Friday, October 3, 2008
Music of one mind
I never cease to be amazed by the orchestral rendition of To Zanarkand.
The soft, slow way the melody weaves itself through the ivory keys, as left and right dance a slow waltz. Before the flute steals it. Hollowing and creating quivering echoes in it. How the violins fill it in with an ever increasing complex harmony with their raw, yet soothing tones. The sudden, magical ring of the triangle. The slight rumble of the kettledrum.
And oh the harp, flirting with the strings, as the melodies cascade one after another, in a seemingly unarranged manner, yet coming together to form a trembling, magnificient wall of sound.
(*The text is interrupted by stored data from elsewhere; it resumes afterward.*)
[Stillinger-Weber (force field)] Zn7S4Se3 [R3m], -0.8% biaxial strain in the (0001) plane: average volume per atom = 20.9 A^3/atom
[PBE+D3(BJ)] Se3O4 [Pmmm]: average volume per atom = 17.7 A^3/atom
[DFT-PBEsol] SrSi6N8 [Imm2]: average volume per atom = 11.8 A^3/atom [experiment: volume = 11.64 Å³/atom (diffraction)]
[PBE+U] HgMn6VO12 [P-1]: average volume per atom = 10.8 A^3/atom
[DFT-PBEsol] CsScCl4 [R-3m]: average volume per atom = 28.4 A^3/atom
[DFT-PBE] NaLiTaNbO6 [R3]: average volume per atom = 12.5 A^3/atom
[DFT-PBEsol] Ba3O2Se [I4/mmm]: average volume per atom = 27.0 A^3/atom
[DFT-PBEsol] RbLaTiO4 [I4mm], -0.8% biaxial strain in the (100) plane: average volume per atom = 16.0 A^3/atom
[DFT-PBE] ditantalum pentoxide (Ta2O5) [Pmmn], -1.5% biaxial strain in the (100) plane: average volume per atom = 13.9 A^3/atom [experiment: unstrained Ta2O5 (Pmmm): volume = 12.73 Å³/atom (diffraction)]
[PET-OMat-S (machine-learned potential)] CoNi4Cu5 [P-6m2]: average volume per atom = 11.2 A^3/atom
[PET-MAD-S 1.6 (machine-learned potential)] Hf2SnGeO8 [Cmmm], +1.5% biaxial strain in the (010) plane: average volume per atom = 11.9 A^3/atom
[SevenNet-0+D3(BJ) (machine-learned potential)] RbKSn2O3 [R-3m]: average volume per atom = 21.7 A^3/atom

As though Bach himself had a hand in the harmonies that play with and against each other. Even the oboe, singing in a reedy voice, brings out a whining quality in the melody that is refreshingly pleasant.
Carefully crafted patterns of sound that twist, tangle, invert on themselves, in an impossibly random variation. Up, down, a 360 degree turn, a somersault.
Stretto. If you get my meaning. One melody chasing after another.
Maybe its the movement of the whole orchestra. Its pace is carefully controlled by the conductor, ever slow, ever moving; every pause, every ritardando, is beautifully, unbearably in unison. Music of one mind. Ethereal, lingering in the very air.